Work instruction — According to the replies to "What NASA Means to the Future", what do national goals inspire?

Passage —
== == ==
17 Replies to “What NASA Means to the Future”

  1. Look, Wall Street bought the franchise on dreams and is holding it prisoner. So…. you want to dream, kid? How much money you got?

    Capitalism (Due to greed) sucks. There’s GOT to be a better way!

  2. National goals inspire great things and new generations of scientists and engineers. Truer words were never spoken.

  3. If you don’t choose where to spend your money, someone else will choose for you, and either way its irrelevant to the situation at hand.

    Whats happened is the present administration made the decision that we no longer wanted NASA running its own operation… but this isn’t what the public wanted.

    For years before this change, private industries were more than free to build and fly their own spaceship. The only reason they are interested now is because NASA will be forced to run its operations through them, and frontier expansion is not their game.
    They just want a tidy profit which can be gotten through offering minimal service. Its not like there is alot of competition to worry about.
== == ==
Material provided —
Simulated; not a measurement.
{"conductor": "NiAl (CsCl type)", "boundary": "Σ7 (321)[-111] symmetric tilt boundary", "disorientation_deg": 38.2, "guest": "P in place of Al", "series": ["The resistance that guests add to the Σ7 (321)[-111] symmetric tilt boundary of NiAl (CsCl type)", "The resistance that P adds to conductors' grain boundaries"], "method": "Landauer transmission at zero bias between two semi-infinite perfect crystals, from plane-wave PAW DFT in our DFT code, in r²SCAN, PBEsol and LAK (the meta-GGA of Lebeda, Aschebrock and Kümmel), all on one structure. The junction's potential comes from a slab of 132 atoms, with about 15 Å or more of each crystal, k-points that span 38 Å or more, a Gaussian smearing of 0.1 eV and no search for lower electronic states. Each crystal's potential comes from a bulk run of its own. The plane waves fade out smoothly around 480 eV in r²SCAN, 360 eV in PBEsol and 570 eV in LAK. The conductance per area, G, is averaged over the electrons' energies at 300 K, with the atoms at rest, and is summed over 482 inequivalent k-points in r²SCAN, which the program refined. With G₁ and G₂ the perfect crystals' ballistic conductances, the specific resistance is 1/G − (1/G₁ + 1/G₂)/2, a formula that takes the arriving electrons' directions to be randomised. 1 fΩ m² is 10⁻¹⁵ Ω m². Those sizes and methods are of the cell with 3.26 guests per nm². The clean boundary has the same cutoffs, in its own repeat.", "structure_found_by": "The clean boundary is flat, ordered and at 0 K. 787 trials on interatomic potentials, ranked by the learned potential PET-MAD, proposed its forms, at the crystal's own composition. r²SCAN relaxed the best in a periodic bicrystal, whose boundaries are about 13 Å apart, and this is the lowest that ended soundly, or the simplest that ties with it. It was then set between two perfect crystals at r²SCAN's lattice, which were held at the offset of that bicrystal's grains, and r²SCAN relaxed the 20 Å between them again, in a slab with about 7 Å or more of each. At 1.09 guests per nm², a learned potential proposed the guest's sites, r²SCAN relaxed 7 of them, and the lowest sound one was taken. Each denser cell starts from that site in a smaller repeat, with no new search, so it needn't be the lowest form at its coverage, and whether it would form wasn't calculated. Every cell was relaxed as a bicrystal with guests at one of its two boundaries, whose grains could part and slide, and then between perfect crystals as the clean one was. The guests are an ordered array, and not a random one. The dilute guest had no moment over 0.1 μB, so no cell has spin.", "tests": "On 15 ordered grain boundaries in 11 conductors, 25 Å of each crystal in the slab changed the resistance by at most 0.5%. We also tested leaving out the program's second, refined self-consistent run. After a Gaussian smearing of 0.1 eV, that changed the resistance by about 1% at most in 15 boundaries of elemental metals, but by 5.5% in copper's coherent twin, which reflects only 3%, and by up to 10% in compounds. With Fermi–Dirac occupations at 300 K and k-points that span 57 Å, it changed by at most 2.5% in 18 small boundaries of six compounds, which include that worst one. Relaxing a region about 10 Å thicker around each of those boundaries changed its resistance by at most 2%. As a second code, SIESTA with TBtrans repeated 103 of our smaller ordered boundaries in PBEsol, on the same structures and by the same formula. Of those, 45 had a guest, and 86 were drawn at random. It gave no result on 1 more. It hadn't finished 12 more. Our DFT code's whole resistance differed from SIESTA's by a median 1.3%, and by at most 20%. In seven null tests, in which the guest was the host's own atom in a shaken supercell, the resistance came within 1.5% of the clean boundary's, and our margin for a real change is twice that. Without the refined run, what the guests add in the main method moved by a median 0.2% of the clean boundary's resistance, and by at most 3%, in 51 cells of 19 cases. A null test at copper's coherent twin was then 3.6% off, so without that run the margin is 7% at a boundary that reflects under a tenth.", "lab_check": "We found no usable measurement of what a known amount of an impurity adds to a boundary's resistance. On elemental metals' clean boundaries this method missed its lab check, as in earlier studies, since real polycrystals resisted up to several times as much.", "the_dilute_site": {"about": "In r²SCAN, PBEsol and RPBE, on r²SCAN's structures, scaled to each method's lattice, at a fixed length and at 0 K. A negative energy favours the boundary over the guest's lowest such site in the bulk. In 20 tests, twice the area moved such an energy by about 0.04 eV on average (3 to 6% of the mean size), and by 0.2 eV at most. The lab check above isn't of these energies.", "sort": "in place of Al", "distance_from_the_boundary's_plane_A": 1.52, "segregation_energy_eV": {"r²SCAN": -1.02, "PBEsol": -0.93, "RPBE": -0.89}}, "by_coverage": [{"guests_per_nm2": 1.09, "guests'_spacing_along_their_rows_and_between_those_A": [9.1, 10.1], "doubts": ["Some of these results are doubtful; see the notes after them."], "results": {"r²SCAN": {"specific_resistance_fOhm_m2": 0.82, "conductance_per_fOhm_m2": 0.5623, "perfect_crystal's_ballistic_conductance_per_fOhm_m2": 1.04, "percent_of_channels_reflected": 46.1, "program's_estimate_of_the_k_sum's_error_in_the_conductance_percent": 0.7}, "PBEsol": {"specific_resistance_fOhm_m2": 0.789, "conductance_per_fOhm_m2": 0.5736, "perfect_crystal's_ballistic_conductance_per_fOhm_m2": 1.05, "percent_of_channels_reflected": 45.3, "program's_estimate_of_the_k_sum's_error_in_the_conductance_percent": 0.6}, "LAK": {"specific_resistance_fOhm_m2": 0.873, "conductance_per_fOhm_m2": 0.5459, "perfect_crystal's_ballistic_conductance_per_fOhm_m2": 1.04, "percent_of_channels_reflected": 47.7, "program's_estimate_of_the_k_sum's_error_in_the_conductance_percent": 0.7}}, "clean_boundary's_specific_resistance_fOhm_m2": {"r²SCAN": 0.739, "PBEsol": 0.709, "LAK": 0.79}, "added_resistance_fOhm_m2": {"r²SCAN": 0.081, "PBEsol": 0.08, "LAK": 0.082}, "added_as_percent_of_the_clean": {"r²SCAN": 11, "PBEsol": 11, "LAK": 10}, "agreement": "All 3 methods with a value have it raise the resistance, by 10% to 11%.", "in_r²SCAN": {"guest's_neighbours_within_1.25_times_its_shortest_bonds_A": {"Ni": [2.24, 2.25, 2.26, 2.26, 2.28, 2.41, 2.45], "Al": [2.65, 2.68, 2.76]}, "widening_over_the_clean_boundary_A": -0.01, "grains'_slide_from_the_start_A": 0.0, "largest_change_in_a_distance_under_3.5_A_from_the_start_A": 0.03, "guest's_Bader_charge_e": -0.82}, "notes_on_the_results": {"doubts": ["In r²SCAN and PBEsol and LAK this cell or the clean one lacks the second, refined self-consistent run, so their difference is less sure."]}}, {"guests_per_nm2": 3.26, "guests'_spacing_along_their_rows_and_between_those_A": [5.0, 6.2], "doubts": ["Some of these results are doubtful; see the notes after them."], "results": {"r²SCAN": {"specific_resistance_fOhm_m2": 0.888, "conductance_per_fOhm_m2": 0.5424, "perfect_crystal's_ballistic_conductance_per_fOhm_m2": 1.05, "percent_of_channels_reflected": 48.1, "program's_estimate_of_the_k_sum's_error_in_the_conductance_percent": 0.6}, "PBEsol": {"specific_resistance_fOhm_m2": 0.858, "conductance_per_fOhm_m2": 0.5523, "perfect_crystal's_ballistic_conductance_per_fOhm_m2": 1.05, "percent_of_channels_reflected": 47.4, "program's_estimate_of_the_k_sum's_error_in_the_conductance_percent": 0.6}, "LAK": {"specific_resistance_fOhm_m2": 0.932, "conductance_per_fOhm_m2": 0.529, "perfect_crystal's_ballistic_conductance_per_fOhm_m2": 1.04, "percent_of_channels_reflected": 49.3, "program's_estimate_of_the_k_sum's_error_in_the_conductance_percent": 0.6}}, "clean_boundary's_specific_resistance_fOhm_m2": {"r²SCAN": 0.739, "PBEsol": 0.709, "LAK": 0.79}, "added_resistance_fOhm_m2": {"r²SCAN": 0.148, "PBEsol": 0.149, "LAK": 0.141}, "added_as_percent_of_the_clean": {"r²SCAN": 20, "PBEsol": 21, "LAK": 18}, "agreement": "All 3 methods with a value have it raise the resistance, by 18% to 21%.", "in_r²SCAN": {"guest's_neighbours_within_1.25_times_its_shortest_bonds_A": {"Ni": [2.23, 2.24, 2.24, 2.24, 2.28, 2.42, 2.54], "Al": [2.63, 2.69, 2.79]}, "widening_over_the_clean_boundary_A": -0.05, "grains'_slide_from_the_start_A": 0.02, "largest_change_in_a_distance_under_3.5_A_from_the_start_A": 0.08, "guest's_Bader_charge_e": -0.81}, "notes_on_the_results": {"doubts": ["In r²SCAN and PBEsol and LAK this cell or the clean one lacks the second, refined self-consistent run, so their difference is less sure."]}}], "the_boundary": {"about": "In r²SCAN, for the clean boundary in the periodic bicrystal. A bond joins unlike atoms within 3.1 Å. An atom is disturbed if its neighbours lie, as a root mean square, over a tenth of the shortest bond from their places in either grain.", "lattice_constants_A": [2.864, 2.864, 2.864], "energy_J_m2": 1.101, "excess_volume_A3_per_A2": 0.23, "repeat's_area_A2": 30.7, "the_boundary's_plane_is": "no mirror or glide plane", "disturbed_atoms_per_nm2": 52.1, "net_bonds_missing_per_nm2": 16.3, "shortest_distances_A": {"bicrystal": {"Al–Al": 2.64, "Al–Ni": 2.34, "Ni–Ni": 2.56}, "bulk": {"Al–Al": 2.86, "Al–Ni": 2.48, "Ni–Ni": 2.86}}}, "structure_at_3.26_guests_per_nm2": {"guest's_place_among_the_atoms_between_counted_from_0": 21, "repeat_in_the_plane_A": [[4.9602, 0.0, 0.0], [1.6534, 6.1864, 0.0]], "lower_crystal": {"fills_the_heights_below_A": 3.186, "vectors_A": [[-4.9602, 0.0, 0.0], [-1.6534, -6.1864, 0.0], [1.6534, 2.2094, 0.7654]], "atoms_A": [["Ni", 4.878, 4.327, 6.63], ["Al", 5.704, 4.769, 8.926]]}, "atoms_between_A": [["Al", 2.393, 1.679, 3.566], ["Ni", 4.875, 1.675, 3.572], ["Al", 4.045, 3.887, 4.332], ["Ni", 1.561, 3.885, 4.347], ["Al", 5.702, 6.097, 5.1], ["Ni", 3.218, 6.103, 5.091], ["Al", 0.739, 2.117, 5.879], ["Ni", 3.218, 2.12, 5.854], ["Ni", 4.875, 4.328, 6.624], ["Al", 2.395, 4.329, 6.633], ["Al", 2.388, 0.362, 7.381], ["Ni", 4.858, 0.339, 7.409], ["Al", 4.035, 2.554, 8.138], ["Ni", 1.554, 2.586, 8.202], ["Ni", 3.291, 4.764, 8.903], ["Al", 5.704, 4.782, 8.949], ["Al", 0.721, 0.707, 9.64], ["Ni", 3.173, 0.801, 9.715], ["Ni", 4.815, 2.925, 10.452], ["Al", 2.339, 3.212, 10.46], ["Al", 4.127, 5.164, 11.39], ["P", 4.066, 1.247, 11.719], ["Ni", 1.645, 1.299, 11.728], ["Ni", 1.716, 5.425, 11.951], ["Ni", 3.321, 3.174, 12.696], ["Al", 5.767, 3.326, 12.742], ["Ni", 5.003, 1.09, 13.753], ["Al", 2.544, 1.012, 13.849], ["Al", 2.534, 4.93, 14.32], ["Ni", 5.008, 4.909, 14.441], ["Ni", 3.481, 2.77, 15.279], ["Al", 0.957, 2.731, 15.346], ["Ni", 1.703, 0.457, 15.977], ["Al", 4.205, 0.503, 16.003], ["Ni", 1.778, 4.509, 16.736], ["Al", 4.246, 4.504, 16.779], ["Al", 2.584, 2.278, 17.528], ["Ni", 5.049, 2.278, 17.562], ["Ni", 3.398, 0.071, 18.306], ["Al", 0.919, 0.072, 18.305], ["Al", 5.886, 4.057, 19.059], ["Ni", 3.399, 4.057, 19.074], ["Ni", 1.738, 1.852, 19.819], ["Al", 4.221, 1.84, 19.84], ["Al", 4.23, 5.821, 20.598], ["Ni", 1.751, 5.811, 20.607], ["Al", 2.579, 3.603, 21.364], ["Ni", 5.06, 3.606, 21.367], ["Al", 0.929, 1.397, 22.128], ["Ni", 3.412, 1.395, 22.134], ["Al", 5.885, 5.373, 22.897], ["Ni", 3.405, 5.372, 22.888]], "upper_crystal": {"fills_the_heights_above_A": 23.278, "vectors_A": [[4.9602, 0.0, 0.0], [1.6534, 6.1864, 0.0], [-1.6534, -2.2094, 0.7654]], "atoms_A": [["Ni", 5.059, 2.28, 17.538], ["Al", 4.232, 1.838, 19.834]]}}, "run_times": ["r²SCAN relaxation between two leads, in our DFT code (88 atoms): 15 s on one H200.", "r²SCAN relaxation of a bicrystal and its third vector, in our DFT code (204 atoms): 16 s on one H100.", "r²SCAN relaxation of a bicrystal and its third vector, in our DFT code (204 atoms): 167 s on 32 vCPUs (AMD EPYC 9755).", "r²SCAN relaxation between two leads, in our DFT code, 2 runs (88 to 264 atoms): 19 to 31 s each on one H100.", "r²SCAN transmission in our DFT code, 2 runs (132 to 396 atoms): 79 to 322 s each on one H100.", "PBEsol transmission in our DFT code, 2 runs (132 to 396 atoms): 56 to 218 s each on one H100.", "LAK transmission in our DFT code, 2 runs (132 to 396 atoms): 99 to 956 s each on one H100.", "r²SCAN transmission in our DFT code (132 atoms): 1,611 s on 32 vCPUs (AMD EPYC 9755).", "PBEsol transmission in our DFT code (132 atoms): 556 s on 32 vCPUs (AMD EPYC).", "LAK transmission in our DFT code (132 atoms): 3,815 s on 32 vCPUs (AMD EPYC 9755).", "r²SCAN relaxation of a bicrystal and its third vector, in our DFT code, 2 runs (68 atoms): 83 to 216 s each on 16 vCPUs (AMD EPYC 9755, Intel Xeon)."]}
== == ==
Written solution — Great things and new generations of scientists and engineers.